In March 2015, Whitfield County voters easily approved a new SPLOST by a 67.26% to 32.74% vote. In March of this year Whitfield County voters defeated a referendum that would have extended the SPLOST for six more years. That SPLOST, which was projected to raise $100 million, was rejected by a 57.94% to 42.06% vote.
Trending
The 1% sales tax approved in 2015 began July 1, 2015. As of Friday, it had collected, $63.2 million, slightly exceeding what it was projected to collect when it passed.
The top project the 2015 SPLOST funded was a new digital emergency communications system serving all county first responders as well as those in the four cities. The system cost about $12 million and replaced the county’s analog system, which had been used for more than 40 years.
The SPLOST also funded the Haig Mill Lake Park, which opened last year at a cost of $5 million, and a new walking track at Westside Park.
It also funded the $1.2 million Whitfield County Fire Station 11 in Cohutta, as well as six new fire trucks for the Whitfield County Fire Department and two new fire trucks and a mobile light and air vehicle for the Dalton Fire Department.
It also provided $25 million for culvert and bridge repair and road resurfacing across the county and the city of Dalton.
Cohutta received $485,000, Tunnel Hill $700,000 and Varnell $315,000 from the current SPLOST.
Cohutta used part of its money, along with a grant from the federal Appalachian Regional Commission to extend sewer to its downtown business area, a move officials believe will bring businesses back to downtown.
“We’ve already got two new businesses coming in, two restaurants,” said Cohutta Mayor Ron Shinnick. “In the past, we couldn’t get restaurants to come in because they needed sewer.”
The Whitfield County Board of Commissioners is looking at placing another SPLOST referendum on the May 2020 general primary ballot. They and the four city councils are forming a SPLOST 2020 advisory committee of citizens to review any proposed projects.
To be on the advisory committee, a person must be a Whitfield County resident and have voted in three of the last four elections wherever you are registered to vote. A person appointed by a city council must reside in that city. A person appointed by a commissioner must be a resident in that commissioner’s district. Elected officials and candidates for elected office may not be on the committee.

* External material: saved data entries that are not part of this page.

Computed values

Task: estimate the DFT (r2SCAN) result for a monoclinic Cr3Rh7(111) slab [C2/m, no. 12].
Answer: work function φ 4.22 eV

Q: What does the bands' velocities (r2SCAN, with PBEsol's spin-orbit correction) give for Ac3Cu2Si4 [C2/m]?
A: The plasma energy ħω_p (r2SCAN) is 2.69 eV.

Task: estimate the hybrid DFT (HSE06) result for orthorhombic Cu2MgS3SeSi [Pmn21, no. 31].
Answer: V/N 19.8 Å^3/atom

Task: estimate the r2SCAN+rVV10 result for BaAu2GeS4 [I222].
Answer: V/N 24.6 Å^3/atom

Q: What does r2SCAN, for the best-conducting or the mean polarisation give for TmPtGe2 [Immm] (remark: above a zero of ε1 at 1.24 eV that is too damped to count)?
A: The lowest plasmon energy ħω_p (highest-conductivity or averaged polarization) is 16.95 eV.

Q: What does DFT (r2SCAN) give for a CuAu-ordered GaAs0.5P0.5(112) slab?
A: The γ_surf is 0.80 J/m².

Task: estimate the r2SCAN+rVV10 result for tetragonal N2SbTh2 [I4/mmm, no. 139].
Answer: V/N 22.6 Å^3/atom
Measurements on it find a volume of 22.25 Å³/atom (diffraction).

Q: What does r2SCAN+U give for KNiGaF6 [P312]?
A: The calculated band gap is 5.47 eV.

Q: What does anisotropic Eliashberg theory in r2SCAN give for monoclinic AsBeZr2 [P21/m, no. 11]?
A: The anisotropic Migdal–Eliashberg critical temperature Tc calculated with r²SCAN is 0.0 K.

Q: What does a thermal average over PBEsol's bands (fitted to HSE06's, with spin-orbit coupling) give for monoclinic As3Be2PSi2 [C2, no. 5]?
A: The hole conductivity effective mass (HSE06 bands) is 0.417 m0.

Q: What does DFT (r2SCAN) give for Y2PtGe [Amm2]?
A: The V/N is 22.7 Å^3/atom.

Q: What does DFT (r2SCAN) give for orthorhombic BeKO4P [Pna21, no. 33]?
A: The magnetic moment is 0.00 Bohr magnetons per atom.

Task: estimate the r2SCANh, of the electrons alone, at long wavelengths result for orthorhombic Cu2HgS4Si [Pmn21, no. 31].
Answer: Δn 0.127 and refractive index (RI) 2.661

Q: What does DFT (r2SCAN) give for hexagonal Ca2IrO4 [P-62m, no. 189]?
A: The visible light transmittance of a film 10 nm thick is 87 %, the Q_LSP (−ε′/ε″) at 633 nm is 0.00, the optical reflectivity at a wavelength of 633 nm is 15 %, the polarization contrast in reflectance at 633 nm is 3 points, the mean imaginary relative permittivity ε″ due to interband transitions in the 800–2500 nm range is 2.0 and the average 700–1350 nm optical absorption per particle volume for a small spherical nanoparticle in water is 2.61 μm² per μm³.

Task: estimate the MPB, on r2SCAN with the gap of G0W0 from r2SCAN result for rhombohedral Ba3O9Sc4 [R-3m, no. 166] (gap: G0W0).
Answer: shortest wavelength with anomalous dispersion in a waveguide 581 nm

Task: estimate the r2SCAN with the coupling to phonons result for hexagonal Ag3Pd2Sr [P6/mmm, no. 191].
Answer: Sommerfeld constant from r2SCAN with any spin-orbit coupling correction included 4.73 mJ/(mol K²)

Task: estimate the HSE06 with spin-orbit coupling result for monoclinic ordered GeSe0.5S0.5 [P21/m, no. 11].
Answer: calculated band gap 1.53 eV
Experimentally, GeSe0.5S0.5 (alloy, Pnma) has a band gap of 1.28 eV (optical absorption).

Task: estimate the DFT (r2SCAN) result for cubic O7Tb2V2 [Fd-3m, no. 227] (remark: 4f levels left out).
Answer: calculated band gap 0.00 eV

Q: What does DFT (r2SCAN) give for a trigonal BaCu2GeS4(10-13) slab [P3121, no. 152] (remark: may be polar)?
A: The γ_surf is 0.59 J/m².

Task: estimate the DFT (PBEsol) result for hexagonal Al3AuTa2 [P63/mmc, no. 194].
Answer: incompressibility 176 GPa

Q: What does the bands' velocities (r2SCAN, with PBEsol's spin-orbit correction) give for tetragonal Nb5Sb4 [I4/m, no. 87]?
A: The plasma frequency ωp (r²SCAN, with any spin-orbit correction) is 2.62 eV.

Task: estimate the a fit to the RPA's screening (on r2SCAN's bands) result for CdZn3S4 [P-43m].
Answer: inverse screening length μ 1.27 Å⁻¹

Q: What does DFT (r2SCAN) give for orthorhombic OZnZr3 [Cmcm, no. 63]?
A: The calculated density is 6.96 g/cm³, the decomposition energy (negative if stable) is -12 meV/atom, the energy of cohesion is 5.61 eV per atom and the DOS(EF) is 0.63 per eV per atom.

Task: estimate the DFT (r2SCAN) result for orthorhombic Ag4Bi2O5 [Pnna, no. 52].
Answer: Debye velocity vD 1.62 km/s, fastest elastic wave speed in any crystal direction 3.54 km/s, lowest elastic wave velocity along any direction 1.17 km/s, Zac (polycrystalline) 23.7 MRayl and Cahill minimum thermal conductivity κ_min at 300 K 0.48 W/(m K)

Task: estimate the DFT (r2SCAN) result for tetragonal ordered Ge0.5Si0.5O2 [I-4, no. 82].
Answer: phononic thermal conductivity κph parallel to the crystallographic a axis at 300 K from the BTE at the r2SCAN level 14.44 W/(m K), r2SCAN lattice thermal conductivity κL in the b direction at 300 K from the phonon Boltzmann equation 14.44 W/(m K), lattice thermal conductivity κL in the c direction at 300 K from the phonon BTE with the r2SCAN functional 9.41 W/(m K), mean free path above which phonons carry half of the heat at 300 K (Boltzmann transport, r²SCAN) 22.5 nm, isotope-pure κph at T = 300 K, averaged over directions (BTE, r2SCAN) 12.88 W/(m K) and four-phonon scattering fraction for heat-carrying modes at 300 K from the Boltzmann transport equation with r2SCAN 35.5 %

Q: What does r2SCAN+rVV10 give for hexagonal OSeSrZn [P63mc, no. 186]?
A: The formation energy is -2.02 eV per atom.

Q: What does DFT (PBEsol) give for a tetragonal Nb5O9Sr2(001) slab [P4/mmm, no. 123]?
A: The γ_surf is 1.08 J/m².

Q: What does r2SCAN+rVV10 give for orthorhombic Ca2P2Zn [Cmc21, no. 36]?
A: The calculated density is 3.18 g/cm³, the decomposition energy (negative if stable) is -62 meV/atom and the energy of cohesion is 3.81 eV per atom.

Q: What does AMSET without the carriers' screening of phonons (r2SCAN's bands fitted to HSE06's, with spin-orbit coupling) give for Ga4SnSe7 [Pc]?
A: The AMSET-calculated hole mobility μh at 900 K is 1 cm²/Vs, the maximum p-type power factor at 900 K from AMSET is 1.4 μW/(cm K²), the Seebeck coefficient calculated with AMSET at 900 K and a hole concentration of 10¹⁹ cm⁻³ is 536 μV/K, the peak p-type ZT at 900 K with an assumed lattice thermal conductivity is 0.12, the AMSET-calculated p-type mobility at 900 K along the axis with the second-highest mobility is 0.0 cm²/Vs and the polar optical phonon scattering rate of holes in the pure crystal at 900 K is 934.4 per ps.

Q: What does r2SCAN+rVV10 give for AgBi3S5 [C2/m]?
A: The magnetic moment is 0.00 Bohr magnetons per atom.

Q: What does DFT (r2SCAN) give for cubic PdSi [P213, no. 198]?
A: The calculated density is 7.88 g/cm³, the decomposition energy (negative if stable) is 214 meV/atom, the energy of cohesion is 4.68 eV per atom and the DOS(EF) is 0.21 per eV per atom.
Measurements on PdSi (MnP type, Pnma) find a density of 7.76 g/cm³.

Q: What does DFT (r2SCAN) give for Rb2NiF6 [Fm-3m]?
A: The modulus of rigidity (G) is 10 GPa and the Young's modulus (Y) is 27 GPa.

Applications for the advisory committee are available at the county website, www.whitfieldcountyga.com. Paper applications can be picked up at Administrative Building 1, 301 W. Crawford St., and returned there after being completed.
All applicants can go online or fill out an application and county officials will forward the application to officials in the cities. The deadline to apply is today, but commissioners are expected to extend the deadline at least one week.